I know. You couldn't care less, right? After watching the league melt down like the Red Sox in September - much of it largely due to its own head-in-the-sand procrastination - you're just happy to have finally located the emergency exit row and figured out how to open the window.

West Virginia's move to the Big 12 allows you to exhale after more than eight years of holding your breath, beginning with Miami and Virginia Tech jumping ship in the spring of 2003 and continuing through the gasps of reconstruction and then more defections.

So why should you care what happens now to those left on the inside looking out?

Well, a couple of reasons. For starters, the Big East has been good for West Virginia. No, not recently. Not since the football side became a punch line. But say what you will about WVU having to hold up the football side after the initial defections of Miami and Virginia Tech, the fact is those very defections created the opportunity for the Mountaineers' football program to soar.

## WHAT TO PRODUCE
According to the column on West Virginia leaving the Big East, which two schools jumped ship in the spring of 2003?

## DATA FOR ANALYSIS
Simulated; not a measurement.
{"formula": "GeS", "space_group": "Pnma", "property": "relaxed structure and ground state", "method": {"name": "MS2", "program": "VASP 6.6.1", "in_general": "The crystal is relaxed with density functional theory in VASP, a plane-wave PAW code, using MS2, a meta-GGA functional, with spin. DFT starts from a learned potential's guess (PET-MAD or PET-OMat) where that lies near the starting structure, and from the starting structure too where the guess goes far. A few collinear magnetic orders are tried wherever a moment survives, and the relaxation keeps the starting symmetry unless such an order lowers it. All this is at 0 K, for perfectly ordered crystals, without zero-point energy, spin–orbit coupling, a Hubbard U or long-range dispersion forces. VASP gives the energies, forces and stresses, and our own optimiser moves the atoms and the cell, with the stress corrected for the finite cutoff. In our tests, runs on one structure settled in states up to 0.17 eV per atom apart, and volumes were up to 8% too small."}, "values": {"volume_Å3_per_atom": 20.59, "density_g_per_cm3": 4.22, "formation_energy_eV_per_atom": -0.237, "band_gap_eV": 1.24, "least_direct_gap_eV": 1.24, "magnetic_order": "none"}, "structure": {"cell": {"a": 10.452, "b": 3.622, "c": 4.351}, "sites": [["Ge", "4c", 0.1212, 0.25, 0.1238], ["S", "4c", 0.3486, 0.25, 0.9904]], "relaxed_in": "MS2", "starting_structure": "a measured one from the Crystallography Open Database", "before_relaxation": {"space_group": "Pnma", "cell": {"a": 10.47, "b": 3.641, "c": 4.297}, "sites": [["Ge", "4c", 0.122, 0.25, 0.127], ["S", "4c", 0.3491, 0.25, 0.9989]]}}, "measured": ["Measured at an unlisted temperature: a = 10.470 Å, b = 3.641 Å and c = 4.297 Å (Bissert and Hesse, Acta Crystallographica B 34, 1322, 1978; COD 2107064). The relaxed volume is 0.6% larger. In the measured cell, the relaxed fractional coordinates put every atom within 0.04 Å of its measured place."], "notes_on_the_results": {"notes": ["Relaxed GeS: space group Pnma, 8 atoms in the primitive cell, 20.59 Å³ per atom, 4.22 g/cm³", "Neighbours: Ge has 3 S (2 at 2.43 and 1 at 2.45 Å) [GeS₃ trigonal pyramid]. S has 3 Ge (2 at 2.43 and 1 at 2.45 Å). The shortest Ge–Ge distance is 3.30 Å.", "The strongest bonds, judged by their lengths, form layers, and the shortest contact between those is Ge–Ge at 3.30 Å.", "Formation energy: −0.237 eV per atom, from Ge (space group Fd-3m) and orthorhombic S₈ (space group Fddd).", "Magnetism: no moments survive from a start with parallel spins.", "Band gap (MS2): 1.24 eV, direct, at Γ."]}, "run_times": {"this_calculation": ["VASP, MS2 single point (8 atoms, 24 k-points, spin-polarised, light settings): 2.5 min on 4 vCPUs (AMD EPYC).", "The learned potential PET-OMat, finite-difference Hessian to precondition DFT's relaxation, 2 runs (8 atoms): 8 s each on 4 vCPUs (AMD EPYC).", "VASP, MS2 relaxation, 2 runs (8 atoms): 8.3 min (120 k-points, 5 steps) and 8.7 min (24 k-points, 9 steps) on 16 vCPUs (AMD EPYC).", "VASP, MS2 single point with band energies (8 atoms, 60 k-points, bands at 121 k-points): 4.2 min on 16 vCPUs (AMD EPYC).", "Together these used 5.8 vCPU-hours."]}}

---

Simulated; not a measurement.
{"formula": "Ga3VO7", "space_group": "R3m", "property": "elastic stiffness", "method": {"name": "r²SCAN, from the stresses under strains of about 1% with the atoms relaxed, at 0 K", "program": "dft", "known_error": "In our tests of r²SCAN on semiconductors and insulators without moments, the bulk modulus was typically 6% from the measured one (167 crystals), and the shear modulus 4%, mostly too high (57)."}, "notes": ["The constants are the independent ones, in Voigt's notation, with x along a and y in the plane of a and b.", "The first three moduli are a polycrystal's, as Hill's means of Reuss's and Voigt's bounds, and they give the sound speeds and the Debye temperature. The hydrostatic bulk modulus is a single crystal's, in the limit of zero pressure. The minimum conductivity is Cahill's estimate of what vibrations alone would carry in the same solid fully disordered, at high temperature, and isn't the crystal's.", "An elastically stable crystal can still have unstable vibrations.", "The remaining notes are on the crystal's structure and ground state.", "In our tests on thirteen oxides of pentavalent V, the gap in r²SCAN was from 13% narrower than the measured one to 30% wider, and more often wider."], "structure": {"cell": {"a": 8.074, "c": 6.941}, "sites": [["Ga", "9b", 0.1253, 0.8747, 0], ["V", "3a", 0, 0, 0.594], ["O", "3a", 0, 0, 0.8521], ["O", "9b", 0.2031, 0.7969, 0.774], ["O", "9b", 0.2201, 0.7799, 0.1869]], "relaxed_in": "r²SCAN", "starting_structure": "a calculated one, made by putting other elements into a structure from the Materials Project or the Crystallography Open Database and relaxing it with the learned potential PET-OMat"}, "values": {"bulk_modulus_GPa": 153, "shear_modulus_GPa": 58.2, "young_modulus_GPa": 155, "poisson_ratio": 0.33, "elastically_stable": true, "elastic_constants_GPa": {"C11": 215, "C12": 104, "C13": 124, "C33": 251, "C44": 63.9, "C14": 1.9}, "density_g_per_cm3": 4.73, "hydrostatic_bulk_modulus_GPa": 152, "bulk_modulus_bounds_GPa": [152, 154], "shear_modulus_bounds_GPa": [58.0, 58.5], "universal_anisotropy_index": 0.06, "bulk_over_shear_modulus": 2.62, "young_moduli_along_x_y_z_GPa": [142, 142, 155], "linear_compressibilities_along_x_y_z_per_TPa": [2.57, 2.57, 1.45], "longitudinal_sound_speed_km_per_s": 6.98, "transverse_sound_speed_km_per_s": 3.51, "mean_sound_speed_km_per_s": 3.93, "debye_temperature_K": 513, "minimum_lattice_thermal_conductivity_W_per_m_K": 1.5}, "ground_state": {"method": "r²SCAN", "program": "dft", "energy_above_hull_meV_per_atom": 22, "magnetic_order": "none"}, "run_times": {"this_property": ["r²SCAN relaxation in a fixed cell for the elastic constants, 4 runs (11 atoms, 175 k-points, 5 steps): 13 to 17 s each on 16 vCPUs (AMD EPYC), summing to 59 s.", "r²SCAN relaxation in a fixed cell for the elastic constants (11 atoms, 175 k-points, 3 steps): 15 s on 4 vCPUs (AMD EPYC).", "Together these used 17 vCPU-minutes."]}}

--

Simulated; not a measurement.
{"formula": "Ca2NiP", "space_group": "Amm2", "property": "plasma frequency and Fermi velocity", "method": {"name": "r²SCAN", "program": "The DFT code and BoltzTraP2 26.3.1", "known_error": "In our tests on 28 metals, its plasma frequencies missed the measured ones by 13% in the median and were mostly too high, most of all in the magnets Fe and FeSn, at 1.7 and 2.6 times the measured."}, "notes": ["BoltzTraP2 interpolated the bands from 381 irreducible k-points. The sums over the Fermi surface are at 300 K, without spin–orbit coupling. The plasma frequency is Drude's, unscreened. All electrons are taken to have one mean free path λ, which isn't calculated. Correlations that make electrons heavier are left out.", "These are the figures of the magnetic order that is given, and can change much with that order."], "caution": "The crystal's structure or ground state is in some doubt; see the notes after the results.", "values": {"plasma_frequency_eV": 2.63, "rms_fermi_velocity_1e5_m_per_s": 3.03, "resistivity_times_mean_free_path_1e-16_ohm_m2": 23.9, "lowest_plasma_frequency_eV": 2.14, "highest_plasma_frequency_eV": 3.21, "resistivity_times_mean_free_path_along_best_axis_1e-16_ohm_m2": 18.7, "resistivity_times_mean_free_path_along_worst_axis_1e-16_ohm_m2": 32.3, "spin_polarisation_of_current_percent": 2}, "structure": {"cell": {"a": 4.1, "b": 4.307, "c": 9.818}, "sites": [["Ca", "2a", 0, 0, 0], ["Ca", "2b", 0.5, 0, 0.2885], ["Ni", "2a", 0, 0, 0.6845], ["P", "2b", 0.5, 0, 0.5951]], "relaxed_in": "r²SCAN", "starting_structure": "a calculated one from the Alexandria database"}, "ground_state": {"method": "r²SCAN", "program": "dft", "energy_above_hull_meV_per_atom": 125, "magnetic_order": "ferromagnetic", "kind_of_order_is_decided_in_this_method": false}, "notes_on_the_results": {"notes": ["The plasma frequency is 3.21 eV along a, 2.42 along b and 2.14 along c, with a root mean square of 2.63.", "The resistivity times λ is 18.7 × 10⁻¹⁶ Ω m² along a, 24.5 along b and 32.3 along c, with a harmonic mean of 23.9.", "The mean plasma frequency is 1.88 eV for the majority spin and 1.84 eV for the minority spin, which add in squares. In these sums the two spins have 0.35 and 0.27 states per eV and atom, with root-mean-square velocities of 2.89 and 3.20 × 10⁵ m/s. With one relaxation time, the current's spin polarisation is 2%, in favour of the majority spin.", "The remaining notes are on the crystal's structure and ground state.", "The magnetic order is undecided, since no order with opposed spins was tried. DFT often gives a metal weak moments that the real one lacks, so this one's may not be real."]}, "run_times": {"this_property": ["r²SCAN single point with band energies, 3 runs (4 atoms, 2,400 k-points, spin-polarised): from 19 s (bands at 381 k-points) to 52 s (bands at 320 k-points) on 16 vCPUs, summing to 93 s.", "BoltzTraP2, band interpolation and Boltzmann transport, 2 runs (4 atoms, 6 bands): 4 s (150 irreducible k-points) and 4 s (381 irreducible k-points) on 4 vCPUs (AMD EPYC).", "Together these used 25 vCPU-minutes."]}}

## ANSWER FOR THE TASK
Miami and Virginia Tech